Task requirements: Repeat the stretch of entries below from the line with "According to HSE06, a Lu-for-La" through the line with "At the PBEsol level, a neutral". Include both ends and add nothing.
[Material provided — start]
Computed values

* SmSbTe (P4/nmm), at the lattice parameters of LaSbTe: WC theoretical band gap 0.0 eV
* Sr2MnTeO6 (I4/m): r²SCAN (remark: not the ground state) theoretical band gap 0.3 eV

Simulation summary

At the HSE06 level, TiFe5 [F-43m] (remark: doubtful: it includes the strain energy of another functional's geometry) shows a formation energy of -0.09 eV/atom.
According to HSE06+D3(BJ), C$_{3}$H$_{6}$N$_{10}$Se$_{3}$ [P1] (pressure: 2 GPa) has a calculated smallest direct gap of 1.000 eV.
At the PBEsol level, ordered Cd$_{0.5}$Zn$_{0.5}$S [P3m1] shows a hole mass (harmonic mean over directions) of 0.418 m_e.
At the mTASK level, GeTeF$_{6}$ [R$\bar{3}$] shows an electron effective mass of 0.35 m_e.
At the SevenNet-l3i5 (machine-learned potential) level, A15 tungsten (-2% [111] uniaxial strain) shows a volume of 16.4 Å³/atom. In the lab, unstrained W (Pm-3n) shows a volume of 16.42 Å³/atom (diffraction).
At the PBEsol level, Ga$_{2}$Ni$_{2}$PtIrTi$_{2}$ [P$\bar{4}$m2] (fixed Ti$_{2}$IrPtNi$_{2}$Al$_{2}$ cell) shows a calculated band gap of 0.00 eV.
At the HSE06+BSE level, monoclinic benzene (C6H6) [P21/c] (+1.5% biaxial strain in the (001) plane) shows a binding energy of the lowest direct exciton of 2.216 eV and a refractive index at 589 nm with excitons of 1.875.
According to LMBJ, CaN$_{6}$ [Fddd] (ε$_{biax}$ = -3.6% in the (100) plane) (remark: doubtful) has a hole mass (harmonic mean over directions) of 3.506 m_e.
At the r²SCAN+rVV10 level, Al$_{8}$Ag$_{2}$Ni$_{2}$W$_{3}$Ru [Fmmm] shows a volume of 14.2 Å³/atom.
According to HSE06, Zr$_{2}$Ge [P4/nmm] (remark: doubtful: it includes the strain energy of another functional's geometry) has a formation energy of -0.74 eV/atom.
At the r²SCAN level, Pt$_{3}$Mn [P6$_{3}$/mmc] (fixed MnFe$_{3}$ cell) shows an elastic constant C33 of 653.9 GPa, an elastic constant C44 of 89.48 GPa, a Poisson's ratio (Hill average) of 0.371, a longitudinal speed of sound in a polycrystal of 5.359 km/s, a transverse speed of sound in a polycrystal of 2.430 km/s and an elastic Debye temperature of 346.8 K.
At the MACE-MPA-0 (machine-learned potential) level, MnCo2Zn3 [Cmmm] (remark: without LO-TO splitting) shows a highest zone-center phonon of 260 cm-1.
At the PBEsol level, ordered Sn$_{0.5}$Ge$_{0.2}$Si$_{0.3}$ [Imm2] shows a density of states within about 0.2 eV of the Fermi level of 0.122 states/eV per atom.
At the PET-OMat-S (machine-learned potential) level, SnNi$_{2}$Rh [P4/mmm] shows an elastic constant C44 of 89.84 GPa, a Poisson's ratio (Hill average) of 0.326, a longitudinal speed of sound in a polycrystal of 5.103 km/s, a transverse speed of sound in a polycrystal of 2.592 km/s and an elastic Debye temperature of 359.9 K.
According to HSE06, CGe$_{13}$Si$_{2}$ [P3m1] (ε$_{biax}$ = +1% in the (0001) plane) has a density of states within about 0.4 eV of the Fermi level of 0.040 states/eV per atom.
At the PBE0 level, InGaSTe [Ima2] (at 4.5 GPa) shows a volume of 24.1 Å³/atom.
At the r2SCAN level, Heusler TiNi2Ga (110) (film 6.2 angstroms in thickness) shows a workfunction of 4.2 eV.

According to r2SCAN, Mo1 Ru2 Si3 Zr3 (#38) has a volume of 16 A^3/atom.

According to HSE06, Ag3 Mn1 Se4 (100) (#121) (film 14.6 angstroms in thickness) has a magnetization M of 0.2 μB per atom.

At the PBEsol level, AgCuPS4 (I-4) shows a density of states N(E) averaged over approximately E_F ± 0.4 eV of 0.569 states/eV per atom.

According to HSE06, ordered Cd0.8Zn0.2S0.2Te0.8 (11-20) (#160) (film 6.6 angstroms in thickness) has an ionization energy of 5.9 eV.

At the PET-MAD-S 1.6 (machine-learned potential) level, Cu4 Ge2 Hf3 (#189) shows a formation energy per atom of -0.5 eV/atom.

At the OFR2 level, Cu1 Ge2 Mg2 Ni1 (010) (#72) (film 6.2 angstroms in thickness) shows a density of states N(E) averaged over approximately E_F ± 0.2 eV of 0.673 states/eV per atom.

At the HSE06 level, Cs1 K1 Pt1 Te2 (#44) shows an a-axis length of 4.028 Å, a unit-cell parameter b of 8.287 Å, a lattice parameter c of 10.90 Å, a D_calc of 5.682 g/cm³, an average nearest-neighbor distance of 3.059 Å and a mean Cs–neighbor distance (17 nearest neighbors) of 4.184 Å.

According to HSE06, a Lu-for-La substitution (LuLa) (next to 10 Ge and 2 Pt) in Ge3 La2 Pt1 (#25) (substitution level 1/8) has a substitution energy E_sub of 0.8 eV.

At the PBEsol level, a neutral vacant Ge site (VGe) (site 4 of 5) in ordered GeSe0.4Te0.6 (#8) (supercell size: 30 atoms, reference: pure elements) shows a formation energy of 0.6 eV.

At the HSE06 level, orthorhombic AgCNS shows a calculated width of the largest electronic gap close to E_F of 3.427 eV and a calculated HOMO-LUMO gap of 3.427 eV. Experiment gives AgCNS (C2/c) a band gap of 3.4 eV (powder, nanostructure, diffuse reflectance).

According to HSE12, Cr1 Ge2 (001) (#62) (film 4.1 angstroms in thickness) has a magnetization M of 1.3 μB per atom.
{"compound": "In5Sc4Zr", "space_group": "P4/mmm", "method": "r2SCAN", "computed energy band gap [eV]": 0.0}
{"compound": "C16H30N2O4", "space_group": "C2", "method": "r2SCAN+rVV10", "computed energy band gap [eV]": 5.6}
{"compound": "RbAmCl6", "space_group": "C2/m", "method": "HSE06", "computed energy band gap [eV]": 1.3}
{"compound": "As3Cs2", "space_group": "Fmmm", "method": "r2SCAN+rVV10", "computed energy band gap [eV]": 0.7}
PBE predicts that the (101̄0) surface of GaAl in R3̄m, #166 (6.7 Å thick film) has a work function Φ of 4.29 eV. PBEsol predicts that a (10-10) film of Pd (about 9 Å thick, with Pt for the outermost Pd) has a work function Φ of 5.73 eV. PBEsol gives the (112̄0) surface of ScTaC₂ in R3̄m, #166 (7.9 Å thick film) a work function Φ of 3.94 eV. PBEsol predicts that the (101̄0) surface of AcN in P6₃mc, #186 (14.7 Å thick film) has a work function Φ of 1.90 eV. PBE predicts that an atomically thin sheet of TiSe₂ (remark: doubtful) has a work function Φ of 5.34 eV. LDA gives the (110) surface of Na2CdPb in F-43m (10.6 Å film) a work function Φ of 3.27 eV. vdW-DF-cx gives Nb_W in a sheet of WSeTe (1 out of 12) (remark: doubtful) a work function Φ of 5.54 eV. In experiments on Ag (Fm-3m), the work function is 4.26 eV (flagged relatively uncertain, photoemission). PBE predicts that the (0001) surface of 4H hexagonal Ag (12.1 Å thick film) has a work function Φ of 4.51 eV.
[Material provided — finish]
Answer:
According to HSE06, a Lu-for-La substitution (LuLa) (next to 10 Ge and 2 Pt) in Ge3 La2 Pt1 (#25) (substitution level 1/8) has a substitution energy E_sub of 0.8 eV.

At the PBEsol level, a neutral vacant Ge site (VGe) (site 4 of 5) in ordered GeSe0.4Te0.6 (#8) (supercell size: 30 atoms, reference: pure elements) shows a formation energy of 0.6 eV.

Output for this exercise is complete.